According to the scientists, these 2D material inks could used in energy storage devices such as supercapacitors.
Though not as famous as its 2D material counterpart Graphene, the clay-like MXene possesses high electrical conductivity upon drying and is hydrophilic, which makes it suitable for aqueous suspensions and inks.
“We’ve demonstrated that large MXene flakes spanning a few atoms thick, and water can be independently used to formulate inks with very specific viscoelastic behavior for printing. These inks can be directly 3D printed into freestanding architectures over 20 layers tall,” notes team lead Dr Suelen Barg.
“Due to the excellent electrical conductivity of MXene, we can employ our inks to directly 3D print current collector-free supercapacitors.”

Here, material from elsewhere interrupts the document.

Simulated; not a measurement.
{"formula": "Cs2TaCl6", "space_group": "Fm-3m", "property": "surface energy and band edges", "of": {"face": "(1 1 0)", "termination": "2 Cl, with Cs2TaCl2 at 1.69 Å beneath it as cut"}, "method": {"name": "r²SCAN+rVV10 on a slab, with HSE06 for the band edges that are marked so", "program": "dft", "known_error": "Magnets with a gap are untested, and on ten faces of other crystals ionisation energies were on average 0.8 eV too low in r²SCAN and 0.4 eV off in HSE06, and up to 1.7 and 1.1 too low."}, "notes": ["The slab was started in the crystal's magnetic order, and no other was tried at the face.", "The band edges are the crystal's own, and leave out the face's states in the gap.", "The moments are sizes, for each element's outermost atoms, however deep those lie. Each is within a sphere whose radius is about 0.4 of its atom's shortest bond, so a change in that bond at the face changes the value by that alone.", "The cut breaks 16.2 Cs–Cl (3.60 to 3.63 Å) bonds per nm², for the two new faces together.", "The slab's atoms weren't shaken in DFT, so any distortion that orders the orbitals at the face may have been missed. In our tests with a U on six faces whose ions have a choice of orbitals, shaking lowered two surface energies, by 12 and 23%.", "The slab is bare and stoichiometric. A learned potential (PET-OMat) chose its cut and starting positions, from which r²SCAN+rVV10 relaxed it, with its middle held. A reconstruction may have been missed.", "The values leave out spin–orbit coupling.", "The remaining notes are on the crystal's structure and ground state.", "Without a U, the gap in r²SCAN+rVV10 of a compound with moments on an open d shell can be several times too narrow.", "The magnetic orders were compared without spin–orbit coupling, which is strong on Ta, and can change which is lowest.", "r²SCAN+rVV10 can choose the wrong magnetic order, or give one to a crystal that really has none."], "caution": "Some of these results are doubtful; see the notes after them.", "structure": {"cell": {"a": 10.217}, "sites": [["Cs", "8c", 0.25, 0.25, 0.25], ["Ta", "4a", 0, 0, 0], ["Cl", "24e", 0.2365, 0, 0]], "relaxed_in": "r²SCAN+rVV10", "starting_structure": "a measured one from the Crystallography Open Database", "slab": {"atoms": 45, "thickness_A": 18.0, "surface_cell": {"a": 7.25, "b": 10.22, "gamma": 90.0}}}, "values": {"surface_energy_J_per_m2": 0.21, "ionisation_energy_eV": 4.36, "electron_affinity_eV": 3.98, "ionisation_energy_hse06_eV": 5.03, "electron_affinity_hse06_eV": 3.66, "gap_at_face_eV": 0.25, "filled_surface_states_above_valence_top_eV": 0.14, "tensile_surface_stress_averaged_over_directions_N_per_m": 0.1, "outer_atoms_move_out_from_slab_middle_A": {"Cl": 0.03}, "moment_within_spheres_of_topmost_atoms_μB": {"Ta": 0.53}, "their_moment_within_spheres_in_the_crystal_μB": {"Ta": 0.55}}, "ground_state": {"method": "r²SCAN+rVV10", "program": "dft", "energy_above_hull_meV_per_atom": 0, "magnetic_order": "ferromagnetic"}, "notes_on_the_results": {"notes": ["Those differ slightly, which adds to the error of any difference between the runs, and can by itself fail a check.", "The remaining notes are on the crystal's structure and ground state.", "A distortion to a lower symmetry strains the crystal by up to 0.8% and shifts atoms by up to 0.03 Å, which is averaged out in the structure that is given."]}, "run_times": {"this_property": ["The learned potential PET-OMat, first guess at the structure, which DFT may not use (9 atoms): 12 s on 4 vCPUs (AMD EPYC).", "The learned potential PET-OMat, screening and relaxations of candidate slabs, 3 runs (at most 96 atoms): from 39 s (1 face) to 3.2 min (8 faces) on 16 vCPUs, summing to 6.1 min.", "r²SCAN+rVV10 relaxation in a fixed cell (18 atoms, 16 k-points, spin-polarised, cell with vacuum, 7 steps): 3.1 min on 16 vCPUs (Intel Xeon).", "r²SCAN+rVV10 relaxation in a fixed cell, 6 runs (spin-polarised, cell with vacuum): from 17 s (18 atoms, 25 k-points, 4 steps) to 6.5 min (72 atoms, 8 k-points, 5 steps) on 16 vCPUs, summing to 16 min.", "r²SCAN+rVV10 single point, 9 runs (spin-polarised): from 20 s (18 atoms, 64 k-points, cell with vacuum) to 5.5 min (72 atoms, 8 k-points, cell with vacuum) on 16 vCPUs (AMD EPYC), summing to 12 min.", "r²SCAN+rVV10 single point, 3 runs (spin-polarised): from 27 s to 34 s (both of those: 9 atoms, 120 k-points) on 4 vCPUs (AMD EPYC), summing to 90 s.", "HSE06 single point with band energies (9 atoms, 3×3×3 k-mesh, bands at 2 k-points, spin-polarised): 23 s on 16 vCPUs (AMD EPYC).", "r²SCAN+rVV10 single point with band energies, 2 runs (9 atoms, bands at 1 k-point, spin-polarised): 8 s (3×3×3 k-mesh) and 9 s (4×4×4 k-mesh) on 4 vCPUs (AMD EPYC).", "r²SCAN+rVV10 single point with band energies, 2 runs (spin-polarised, cell with vacuum): 2.4 min (45 atoms, 12 k-points, bands at 14 k-points) and 6.0 min (72 atoms, 8 k-points, bands at 17 k-points) on 16 vCPUs (AMD EPYC).", "HSE06 single point, 3 runs (spin-polarised, cell with vacuum): from 2.7 min (18 atoms, 9 k-points) to 7.6 min (45 atoms, 3 k-points) on 16 vCPUs, summing to 15 min.", "Together these used 16 vCPU-hours.", "These runs were for 3 cuts of its faces together."]}}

“The unique rheological properties combined with the sustainability of the approach open many opportunities to explore, especially in energy storage and applications requiring the functional properties of 2D MXene in customized 3D architectures.”
According to the scientists, the performance and application of these devices increasingly rely on the development and scalable manufacturing of innovative materials in order to enhance their performance.
Supercapacitors are devices that are able to produce massive amounts of power while using much less energy than conventional devices.
This is why scientists have been exploring the use of 2D materials in these types of devices due to their excellent conductivity and lightweight properties.
Such 2D material-based devices hold much promise for the automotive industry – such as in electric cars, as well as for mobile phones and other electronics.